Core Concepts
This paper extends a geometric framework for studying deep neural networks to handle piecewise differentiable activation functions like ReLU, convolutional layers, residual blocks, and recurrent networks. It introduces random walk-based algorithms to explore the equivalence classes of the input and representation manifolds, which can have varying dimensions due to the non-differentiability.
Abstract
The paper extends a previous geometric framework for analyzing deep neural networks to handle more complex architectures and non-differentiable activation functions like ReLU.
Key highlights:
Generalizes the previous results to convolutional layers, residual blocks, and recurrent networks by using Cartesian products and tensor products of maps.
Relaxes the smoothness assumption on the activation functions, allowing piecewise differentiable functions like ReLU.
Introduces random walk-based algorithms to explore the equivalence classes of the input and representation manifolds, which can have varying dimensions due to the non-differentiability.
Provides numerical experiments on image classification and thermodynamic problems to validate the developed theory.
The core idea is to model the neural network as a sequence of maps between manifolds, where the output manifold is equipped with a Riemannian metric.
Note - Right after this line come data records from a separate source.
[DFT-HSE06] Sc3Pd2Ga3Si in P-62m, #189: bulk modulus = 109 GPa
[PET-MAD-S 1.6 (machine-learned potential)] Nb2Pt in I4/mcm, #140, at 6 GPa: lowest optical phonon at the zone centre (negative if imaginary) = 90.41 cm⁻¹
[DFT-PBEsol] ordered Ga2SeTe1.5S0.5 in P1, #1 (remark: doubtful): hole mass (harmonic mean over directions) = 0.711 m_e
[DFT-r2SCAN] Na2AgBi in Cmcm (remark: without LO-TO splitting): highest zone-center phonon frequency = 183 cm-1
[PBEsol+D3] ordered Mg0.2Zn0.8Se0.6Te0.4 in R3m, #160 (remark: doubtful: it includes the strain energy of another functional's geometry): formation energy = -0.47 eV/atom
[DFT-r2SCAN] β-Lu2Si2O7, at 8 GPa: lowest optical phonon at the zone centre (negative if imaginary) = 88.71 cm⁻¹, mean electronic relative permittivity = 3.134, long-wavelength refractive index (mean over directions) = 1.770; vs experiment: Lu2Si2O7 (C2/m): refractive index = 1.74 (Ce-doped)
[DFT-r2SCAN] KTe in Pbam, #55, -0.8% biaxial strain in the (001) plane: longest distance from Te to its first shell of neighbours = 2.853 Å, strain normal to the (001) plane = 0.354 %
[DFT-PBEsol] AsNbO4 in Cmc21, #36: volume = 13.0 Å³/atom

| compound | symmetry | system | method | average volume per atom [Å3/atom] |
|---|---|---|---|---|
| Al1 Ga1 Te3 | No. 36 | - | r2SCAN+D3(BJ) | 29.3 |
| P2 V1 | No. 12 | uniaxial [001] strain of +1.6% | DFT-LDA | 13.2 |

First-principles data

PBEsol predicts that AuAgCs2O2 (Amm2, No. 38) ((2,2) superlattice) has a formation enthalpy of -0.82 eV atom⁻¹.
Simulation summary

Ti5Co3 (space group P4/mmm) by PET-OMat-S (machine-learned potential) -> lowest zone-center optical phonon frequency (negative if imaginary) 79.94 cm⁻¹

The pullback of this metric through the network induces a (possibly degenerate) metric on the input and representation manifolds. This allows studying the geometry of the data and the network's transformations.
The key challenge addressed is that with non-differentiable activations, the equivalence classes (points mapped to the same output) can have varying dimensions. The random walk-based algorithms are proposed to efficiently explore these classes without suffering from the curse of dimensionality.